With four years of data showing that net job growth has been roughly equal to WEDC’s claimed impact on jobs, the Walker/WMC crowd are painted into a corner.
They have two choices:
A) Defend WEDC, and concede that the rest of Walker’s economic agenda has had essentially zero positive impact on job growth.
Or…
B) Defend Walker’s broader economic agenda, and concede that, among its 9,000 other problems, WEDC has been wildly overstating its impact.
They can’t have it both ways, and Democrats need to call them out on this.
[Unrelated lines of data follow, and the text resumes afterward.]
First-principles data

r2SCAN gives a Ti2ZrMoC4(11-20) slab (space group R3m) (6.2 Å film) a mean distance to the closest neighbouring atom of 2.041 Å, a distance between the top and bottom atomic planes of the slab of 4.819 Å and a closest atom–atom distance of 1.970 Å.

r2SCAN predicts that the (100) surface of In2GaTe2Se (space group Imm2) (6.3 Å film) has a mean distance to the closest neighbouring atom of 2.830 Å, a distance between the top and bottom atomic planes of the slab of 5.111 Å and a closest atom–atom distance of 2.464 Å.

PBEsol gives a VPd2NiGe2(0 0 1) slab (space group P2_1/m) (14.4 Å film) a mean distance to the closest neighbouring atom of 2.446 Å, a distance between the top and bottom atomic planes of the slab of 13.75 Å and a closest atom–atom distance of 2.352 Å.

r2SCAN gives a MgNiIn(1 0 0) slab (space group Pnma) (17.0 Å film) a mean distance to the closest neighbouring atom of 2.550 Å, a distance between the top and bottom atomic planes of the slab of 15.26 Å and a closest atom–atom distance of 2.466 Å.

r2SCAN predicts that a ScHfIrPd(1 1 0) slab (space group F-43m) (4.6 Å film) has a mean distance to the closest neighbouring atom of 2.627 Å, a distance between the top and bottom atomic planes of the slab of 2.537 Å and a closest atom–atom distance of 2.586 Å.

HSE06 gives a Cd2ZnSeTe2(1 0 0) slab (space group I-4m2) (11.0 Å film) a mean distance to the closest neighbouring atom of 2.639 Å, a distance between the top and bottom atomic planes of the slab of 9.453 Å and a closest atom–atom distance of 2.593 Å.

r²SCAN+D3(BJ) predicts that a 2D form of HfPtSe3Te (space group Cm) (2 layers) has a mean distance to the closest neighbouring atom of 2.569 Å, a z_max − z_min of the atomic positions of 9.763 Å and an average interlayer spacing of 6.317 Å.

PBEsol gives a Sn2SSe2Te(1 1 0) slab (space group Imm2) (5.4 Å film) a mean distance to the closest neighbouring atom of 2.620 Å, a distance between the top and bottom atomic planes of the slab of 3.332 Å and a closest atom–atom distance of 2.490 Å.

r2SCAN gives a Ca2Cu2Sn(0 1 0) slab (space group C2/c) (8.4 Å film) a mean distance to the closest neighbouring atom of 2.677 Å, a distance between the top and bottom atomic planes of the slab of 6.713 Å and a closest atom–atom distance of 2.389 Å.

PBEsol predicts that a slab model of the (110) surface of NbRuRhAl (about 8 Å thick, with Ti for the outermost Al) has a mean distance to the closest neighbouring atom of 2.561 Å, a z_max − z_min of the atomic positions of 6.613 Å and a first-neighbor distance from a substitutional site to the film's host atoms of 2.594 Å.

r2SCAN predicts that a BaPt2In(10-10) slab (space group P6_3/mmc) (12.0 Å film) has a mean distance to the closest neighbouring atom of 2.808 Å, a distance between the top and bottom atomic planes of the slab of 10.44 Å and a closest atom–atom distance of 2.635 Å.

r2SCAN predicts that a half-Heusler MnRhSb(1 1 0) slab (6.4 Å film) has a mean distance to the closest neighbouring atom of 2.580 Å, a distance between the top and bottom atomic planes of the slab of 4.401 Å and a closest atom–atom distance of 2.522 Å.

r2SCAN gives an AgCuSb(1 0 0) slab (space group I4/mmm) (6.3 Å film) a mean distance to the closest neighbouring atom of 2.616 Å, a distance between the top and bottom atomic planes of the slab of 4.464 Å and a closest atom–atom distance of 2.567 Å.

r2SCAN gives the (101) surface of IrNi5Zn4 (space group P4/mmm) (10.4 Å film) a mean distance to the closest neighbouring atom of 2.437 Å, a distance between the top and bottom atomic planes of the slab of 9.759 Å and a closest atom–atom distance of 2.311 Å.

HSE06 predicts that a BaCuAs(0 0 1) slab (space group P2_13) (6.6 Å film) has a mean distance to the closest neighbouring atom of 2.591 Å, a distance between the top and bottom atomic planes of the slab of 5.174 Å and a closest atom–atom distance of 2.286 Å.

r2SCAN predicts that a CaPtAs(1 1 0) slab (space group Pmc2_1) (7.8 Å film) has a mean distance to the closest neighbouring atom of 2.550 Å, a distance between the top and bottom atomic planes of the slab of 6.428 Å and a closest atom–atom distance of 2.347 Å.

Footnote: Defenders of WEDC will no doubt point out that their “jobs impacted” metrics are forward-looking, and as such shouldn’t be compared directly to jobs numbers in the same timeframe as I have done here. However, 70% of WEDC’s “jobs impacted” have been for “jobs retained.” Implicit in awarding an incentive for retaining jobs is that, absent the incentive, these jobs are at imminent risk of layoffs. Therefore, these can reasonably be assumed to have had an immediate impact on the monthly jobs numbers.
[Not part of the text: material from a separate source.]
DFT results

At the HSE06 level, YInSe₂ (space group R3m) shows a unit-cell parameter a of 4.121 Å, a cell parameter along the c axis of 23.57 Å, a volumetric mass density of 5.196 g cm⁻³, a mean NN distance of 2.967 Å and a smallest interatomic separation of 2.862 Å. According to r2SCAN, the point defect Zn(Cu) in YbCuSb (space group P6₃/mmc) (1 in every 8 substituted) has a unit-cell parameter a of 4.432 Å, a cell parameter along the c axis of 7.909 Å, a ⟨d⟩ from the doped site to its 3 NNs of 2.604 Å and a relative change in volume per atom of 0.577 %. At the r2SCAN level, the point defect Rh(Si) in tantalum disilicide (TaSi₂) (space group P3₁12) (1 in every 18 substituted) shows a unit-cell parameter a of 4.780 Å, a cell parameter along the c axis of 6.609 Å, a ⟨d⟩ from the doped site to its 14 NNs of 2.835 Å and a relative change in volume per atom of 0.934 %. According to r2SCAN, Pd substituting for Nb in L12 NbRu3 (space group Pm-3m) (1 in 8) has a unit-cell parameter a of 3.865 Å, a ⟨d⟩ from the doped site to its 12 NNs of 2.697 Å and a relative change in volume per atom of -0.492 %. According to r2SCAN, the point defect Zr(Hf) in HfNb₃O₆ (space group R-3) (1 in every 4 substituted) has a unit-cell parameter a of 8.159 Å, a cell parameter along the c axis of 14.55 Å, a ⟨d⟩ from the doped site to its 6 NNs of 2.107 Å and a relative change in volume per atom of 0.178 %. At the r2SCAN level, the point defect Ti(In) (11-fold site) in Pd₂In₃ (space group P-3m1) (11.1% Ti-doped) shows a unit-cell parameter a of 4.549 Å, a cell parameter along the c axis of 5.507 Å, a ⟨d⟩ from the doped site to its 11 NNs of 2.950 Å and a relative change in volume per atom of -1.186 %. According to r2SCAN, the point defect Cl(F) (site 3 of 5) in SrTaF₇ (space group P2₁/m) (1 in every 28 substituted) has a unit-cell parameter a of 4.931 Å, a b lattice parameter of 7.265 Å, a cell parameter along the c axis of 6.795 Å, a mean dopant–nearest-neighbour distance of 2.389 Å and a relative change in volume per atom of 3.171 %. At the HSE06 level, the point defect Pd(Si) (site 1 of 2) in keatite (silicon(IV) oxide) (1 in every 12 substituted) shows a unit-cell parameter a of 7.386 Å, a cell parameter along the c axis of 9.122 Å, a ⟨d⟩ from the doped site to its 4 NNs of 1.901 Å and a relative change in volume per atom of -3.018 %. At the r2SCAN level, the point defect Re(Mn) in Ti₂MnPd₉ (space group P4/mmm) (1 in every 4 substituted) shows a unit-cell parameter a of 3.896 Å, a cell parameter along the c axis of 11.69 Å, a ⟨d⟩ from the doped site to its 12 NNs of 2.733 Å and a relative change in volume per atom of -0.170 %. At the r2SCAN+D3(BJ) level, the point defect Re(Nb) in 2H-niobium(IV) sulfide (25% Re-doped) shows a unit-cell parameter a of 3.312 Å, a cell parameter along the c axis of 11.71 Å, a ⟨d⟩ from the doped site to its 6 NNs of 2.397 Å and a relative change in volume per atom of -2.957 %. At the PBEsol level, Ba2CaMnO6 (space group Fm-3m) shows a unit-cell parameter a of 8.135 Å. At the r2SCAN level, Sb substituting for Si (site 12 of 14) in GeSi7 (space group R3m) (1 in 42) shows a unit-cell parameter a of 3.881 Å, a cell parameter along the c axis of 75.97 Å, a ⟨d⟩ from the doped site to its 4 NNs of 2.590 Å and a relative change in volume per atom of 1.042 %. According to r2SCAN, the point defect Pd(Rh) (site 3 of 3) in WMo₄Rh₅ (space group P4/mmm) (20% Pd-doped) has a unit-cell parameter a of 2.722 Å, a cell parameter along the c axis of 19.74 Å, a ⟨d⟩ from the doped site to its 12 NNs of 2.788 Å and a relative change in volume per atom of 0.748 %. According to PBEsol, Fe₃ZnSb₈ (space group P2/m) has a unit-cell parameter a of 5.778 Å, a b lattice parameter of 3.283 Å and a cell parameter along the c axis of 13.05 Å. At the r2SCAN level, the point defect In(Cd) in CdZnSeTe (space group Pmm2) (25% In-doped) shows a unit-cell parameter a of 4.288 Å, a b lattice parameter of 4.393 Å, a cell parameter along the c axis of 6.210 Å, a ⟨d⟩ from the doped site to its 4 NNs of 2.813 Å and a relative change in volume per atom of 2.075 %. At the r2SCAN level, Lu substituting for Ti in AlB2-type TiB2 (space group P6/mmm) (1 in 8) shows a unit-cell parameter a of 3.051 Å, a cell parameter along the c axis of 3.293 Å, a ⟨d⟩ from the doped site to its 12 NNs of 2.455 Å and a relative change in volume per atom of 3.626 %.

The other 30% are for “job creation,” which can occur 3 to 5 yrs out in the future. However, awards made in the first 2 yrs of WEDC should be well on their way towards realizing their job creation goals. Further, WEDC has repeatedly handed out “job creation” awards and allowed employers to claim credit for jobs already created years in the past. The recent Johnson Controls story is one such example; see also pg. 46-47 of the 2015 LAB Audit.
In light of this, I think it would be more than fair to remove “job creation” numbers from the last two years, reducing WEDC’s claimed impact to 102,406 jobs. Even using this reduced figure, WEDC still accounts for either 82% or 101% of net job growth (using Private Sector Jobs and Total Employment, respectively), and the points made above still stand up.